PEI

The Once first act for this year's Indian River Festival

St. John's band The Once will kick off this year's Indian River Festival will a show featuring the Atlantic String Machine on Sunday.

St. Mary's Church show June 19, followed by Cavendish on July 2

The Once will perform with the Atlantic String Machine at the first concert in this year's Island River Festival on Sunday. (Chris Ledrew)

St. John's band The Once are about to play shows on P.E.I. not once, but twice in the next few days, and they couldn't be at more different venues.

On Sunday they will be on hand to kick off the Indian River Festival in St. Mary's Church, and then they are part of the big concert July 2 at the Cavendish Beach Events Centre.

They will be two very different shows as well, as at Indian River the group will be joined by the Atlantic String Machine, and the Cavendish show will be a big outdoor party.

Speaking with Kerry Campbell on CBC Radio's Mainstreet, lead singer Geraldine Hollett said she loves being able to play both kinds of shows.

Geraldine Hollett, lead singer of The Once, says she loves being able to play to both intimate audiences and huge outdoor crowds, as she'll be doing in the next few days on P.E.I. (YouTube)
"Sometimes we play rooms of 50 people in foreign countries, or a couple of hundred, or even more intimate," she said. "We're so fortunate, we're so blessed, to get to do this in front of a small audience or a big audience, and get to feel the intimacy of the small, up to the biggest, and try to make a big thing a small gathering."

There's a trick to winning over the outdoor crowds, she said. "When its a big stage like that, what we want to do is go, 'Alright guys, let's still pretend we're all in the kitchen, and we're all still hanging out.'"

Hollett couldn't hide her excitement about Sunday's Indian River show, for both the venue and the guests.

Playing with a string ensemble is something she loves, after getting to do a show with the Atlantic String Quartet last year, the results of which just went online, a new live video called Everything Else.

She'd love to do more shows with strings, as she feels it fits so well with their updated take on roots and traditional music.

"It would be nice, you know what, this is number two, accidentally number two, so ya, if people in other churches have, all across the country want to, or elsewhere in the world, we're in," she laughed. "Because it adds such a beautiful element to what we do, it just lifts it right off the ground, you know what I mean? It's just so gorgeous when you hear the strings. The first time it happened, I just cried."

Special show

Although she didn't come right out and say it, it was pretty obvious she wanted to advise fans to take in this particular show.
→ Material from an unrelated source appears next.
"162 In2Zn2 162 1.4 0.94 0.53", "163 In2Ga 163 1.1 1.43 1.43", "164 InGaZn 164 0.8 2.75 2.47", "165 In2Ga 165 0.6 1.58 1.58", "166 InGa2 166 1.1 0.27 0.03", "167 In2Ga2 167 0.6 1.78 1.78"], "after_a_plain_relaxation": {"mean_eV": 1.57, "standard_deviation_eV": 0.68, "mean_by_metals_eV": {"InZn3": "1.36 at 7 sites", "InGa2": "1.38 at 4 sites", "In2GaZn": "1.42 at 11 sites", "In4": "1.43 at 3 sites", "In2Zn2": "1.45 at 9 sites", "In2Ga": "1.47 at 11 sites", "In2Zn": "1.65 at 7 sites", "InGaZn": "1.75 at 14 sites", "InGaZn2": "1.84 at 5 sites", "In3Zn": "1.95 at 7 sites", "In3": "1.96 at 6 sites"}}}, "cell's_gap_eV": {"r²SCAN": 1.01, "HSE06": 2.14, "DD-PBE0": 3.0, "HISS": 3.04, "HSE06, relaxed": 2.21}, "lowest_at_charge_+2": [{"site": "O 130 (In2Zn)", "its_metals_in_the_perfect_film_(and_how_many_O_each_has)": "Zn at 1.92 Å (4 O), In at 2.06 Å (5 O), In at 2.12 Å (5 O)", "film's_change": {"furthest_move": "O by 1.51 Å", "move_over_0.5_Å": "3 O, 3 Zn and 1 In", "bonds_broken": "2 In–O and 2 Zn–O", "bonds_made": "6 In–O and 2 Zn–O"}, "atoms_within_3.5_Å_xyz": "O 0.51 2.29 0.73; In 2.02 -0.37 -1.38; O -2.21 1.01 -0.51; In -0.61 2.18 -1.05; Zn -2.09 0.41 1.31; O 0.33 -1.21 -2.29; Zn -0.58 -2.42 -1.04; O 2.61 0.35 0.60; O -2.07 -1.82 0.00; O 1.62 1.78 -1.56; Ga 2.28 2.17 0.19; O 1.17 -3.08 -0.26; O -1.94 -0.85 2.77", "formation_energy_eV": {"r²SCAN": 1.68, "HSE06": 1.95, "DD-PBE0": 2.71, "HISS": 2.94, "HSE06, relaxed": 2.06}, "notes": ["Here or in a minimum beside it the film itself has relaxed for good, for which 0.25 eV, from the search, was added to every method's energy."]}, {"site": "O 166 (InGa2)", "its_metals_in_the_perfect_film_(and_how_many_O_each_has)": "Ga at 1.84 Å (4 O), Ga at 1.88 Å (4 O), In at 2.13 Å (5 O)", "film's_change": {"furthest_move": "O by 1.50 Å", "move_over_0.5_Å": "6 O, 2 Ga, 2 In and 2 Zn", "bonds_broken": "2 In–O and 2 Zn–O", "bonds_made": "5 In–O, 3 Ga–O and 2 Zn–O"}, "atoms_within_3.5_Å_xyz": "In 0.55 -1.02 0.68; O -0.10 0.69 1.81; O -1.04 -1.27 -1.13; O 1.68 -1.66 -0.99; O 2.14 1.19 -0.95; Ga -1.85 1.32 1.60; O 2.46 -0.57 1.78; O -3.02 0.21 0.69; Ga 2.28 -0.18 -2.16; In -1.76 0.06 -2.63; O 0.02 -2.96 1.27; O 0.58 -0.27 -3.19; O -1.47 2.85 0.62; Zn -2.92 -1.71 -0.67; Zn 3.25 0.91 0.73; In 0.29 -2.42 -2.50", "formation_energy_eV": {"r²SCAN": 1.71, "HSE06": 2.28, "DD-PBE0": 3.09, "HISS": 3.71, "HSE06, relaxed": 2.4}}], "lowest_at_charge_0,_from_214_starts": [{"site": "O 158 (InGaZn2)", "trapped_electrons": {"of_the_highest_filled_level": "In with 4 O has 21% (and gains 0.62 e), Zn with 3 O has 20% (and gains 0.44 e)", "closest_of_those_metals": "In–Zn at 2.63 Å, against 3.32 in the perfect film"}, "film's_change": {"furthest_move": "Zn by 0.47 Å", "bonds_broken": "1 Zn–O", "bonds_made": "1 Zn–O"}, "atoms_within_3.5_Å_xyz": "In -0.65 -1.07 1.04; Zn 0.98 1.00 1.04; O -0.12 -0.99 -2.05; Zn 1.69 -0.67 -1.56; Ga -1.68 -0.14 -1.72; O -2.51 -0.83 -0.22; O 0.81 2.77 0.19; O -1.67 1.73 -1.89; O -0.54 -3.03 0.13; O 2.28 -2.07 -0.24; O -2.13 2.09 1.19; O 2.78 0.95 -1.30; O 2.82 0.42 1.59; O -1.80 -0.54 2.81; O 0.85 -2.34 2.33; Zn -1.15 3.24 0.06", "formation_energy_eV": {"r²SCAN": 2.65, "HSE06": 2.4, "DD-PBE0": 2.43, "HISS": 2.73, "HSE06, relaxed": 2.4}}, {"site": "O 158 (InGaZn2)", "trapped_electrons": {"of_the_highest_filled_level": "In with 4 O has 21% (and gains 0.64 e), Zn with 3 O has 20% (and gains 0.43 e)", "closest_of_those_metals": "In–Zn at 2.62 Å, against 3.32 in the perfect film"}, "film's_change": {"furthest_move": "In by 0.45 Å"}, "atoms_within_3.5_Å_xyz": "In -0.65 -1.06 1.05; Zn 0.98 0.99 1.04; O -0.13 -0.94 -2.12; Zn 1.68 -0.68 -1.57; Ga -1.68 -0.13 -1.72; O -2.52 -0.80 -0.21; O 0.80 2.77 0.20; O -1.67 1.74 -1.86; O -0.56 -3.01 0.10; O 2.24 -2.07 -0.26; O 2.76 0.94 -1.31; O -2.10 2.08 1.22; O 2.83 0.40 1.59; O -1.78 -0.52 2.84; O 0.83 -2.37 2.32; Zn -1.17 3.26 0.08", "formation_energy_eV": {"r²SCAN": 2.66, "HSE06": 2.41, "DD-PBE0": 2.44, "HISS": 2.75, "HSE06, relaxed": 2.41}}], "level_(+2/0)_from_the_conduction_edge_eV": {"r²SCAN": 0.49, "HSE06": 0.23, "DD-PBE0": -0.14, "HISS": -0.1, "HSE06, relaxed": 0.17}, "methods_agree_on_its_sign": false, "notes": ["The defect was undone at 77 minima of charge +2, and gains of up to 0.25 eV were added back at 46 of all 572."], "run_times": ["rough r²SCAN relaxations of a search, in our DFT code, 113 runs (167 atoms): 60 to 3,745 s each on 4 vCPUs (AMD EPYC, Intel Xeon).", "relaxations with a learned potential, and not DFT, 2 runs (167 atoms): 43 to 73 s each on one shared H100.", "anneals by molecular dynamics, and relaxations with a learned potential, and not DFT, 2 runs (167 atoms): 444 to 449 s each on one shared H100.", "r²SCAN single points at the search's sites, with the search for lower states, in our DFT code, 6 runs (167 atoms): 2,972 to 5,617 s each on 8 vCPUs (AMD EPYC, Intel Xeon).", "r²SCAN relaxation and single point, in our DFT code, 11 runs (167 to 168 atoms): 157 to 632 s each on 8 vCPUs (AMD EPYC, Intel Xeon).", "single points in HSE06, DD-PBE0, HISS, with the search for lower states, in our DFT code, 11 runs (167 atoms): 41 to 54 s each on one H100.", "HSE06 relaxation and single point, in our DFT code, 6 runs (167 to 168 atoms): 23 to 32 s each on one H100.", "single points in HSE06, DD-PBE0, HISS, with the search for lower states, in our DFT code (168 atoms): 53 s on one H200.", "rough r²SCAN relaxations of a search, in our DFT code (168 atoms): 51 s on 8 vCPUs (AMD EPYC).", "single points in r²SCAN, HSE06, DD-PBE0, HISS, with the search for lower states, in our DFT code (168 atoms): 136 s on one H200.", "single points in HSE06, with the search for lower states, in our DFT code (168 atoms): 36 s on one H200.", "single points in HSE06, DD-PBE0, HISS, with the search for lower states, in our DFT code, 7 runs (167 atoms): 637 to 5,024 s each on 16 vCPUs (AMD EPYC, Intel Xeon).", "HSE06 relaxation and single point, in our DFT code, 5 runs (167 atoms): 385 to 1,103 s each on 16 vCPUs (AMD EPYC, Intel Xeon).", "the whole cell's rough r²SCAN force constants, by finite differences, in our DFT code, 9 runs (167 atoms): 6,828 to 27,617 s each on 4 vCPUs (AMD EPYC, Intel Xeon).", "r²SCAN saddle search and single point, in our DFT code, 8 runs (167 atoms): 195 to 678 s each on 8 vCPUs (AMD EPYC, Intel Xeon).", "HSE06 saddle search and single point, in our DFT code, 2 runs (167 atoms): 2,739 to 5,134 s each on 16 vCPUs (Intel Xeon).", "the whole cell's rough r²SCAN force constants, by finite differences, in our DFT code, 6 runs (167 atoms): 139 to 168 s each on one H100.", "HSE06 saddle search and single point, in our DFT code, 6 runs (167 atoms): 30 to 36 s each on one H100.", "the molecule O₂ in each method, in our DFT code (2 atoms): 291 s on 8 vCPUs (AMD EPYC)."]}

"It so special. It's something we're only going to do every blue moon. We did that song last year, we're doing this this year, it's an opportunity that rarely comes up."

Hollett, who explained she doesn't read music, said how impressed she is by ensembles like the Atlantic String Machine, who have to learn all the group's material for the show on their own.

"We'll get together with the Machine this weekend, and we'll have a couple of rehearsals, and it will sound like we had a billion," she said. "They just play this so beautifully, and they've only practiced it in their own homes or whatever, it's just like, 'What?'

"I feel like, to me, that doesn't make any sense, so they're all geniuses. It does not make a lick of sense to me how they do it, it's magic is what it is."

New album coming

Hollett had some more news for fans, word that they have a new album almost ready.

"There is, but it won't be this time, we'll have to come back in the fall with that, or in the winter," she said. "Now, this is me saying, and I'm sure management will come back to me, or the label, and say, 'Well, you know ...', but I would like, if we could get it out by October, November, that would be the best thing in the world."

The Once will be at the Indian River Festival at 7:30 p.m. on Sunday, June 19, in the historic St. Mary's Church in Indian River.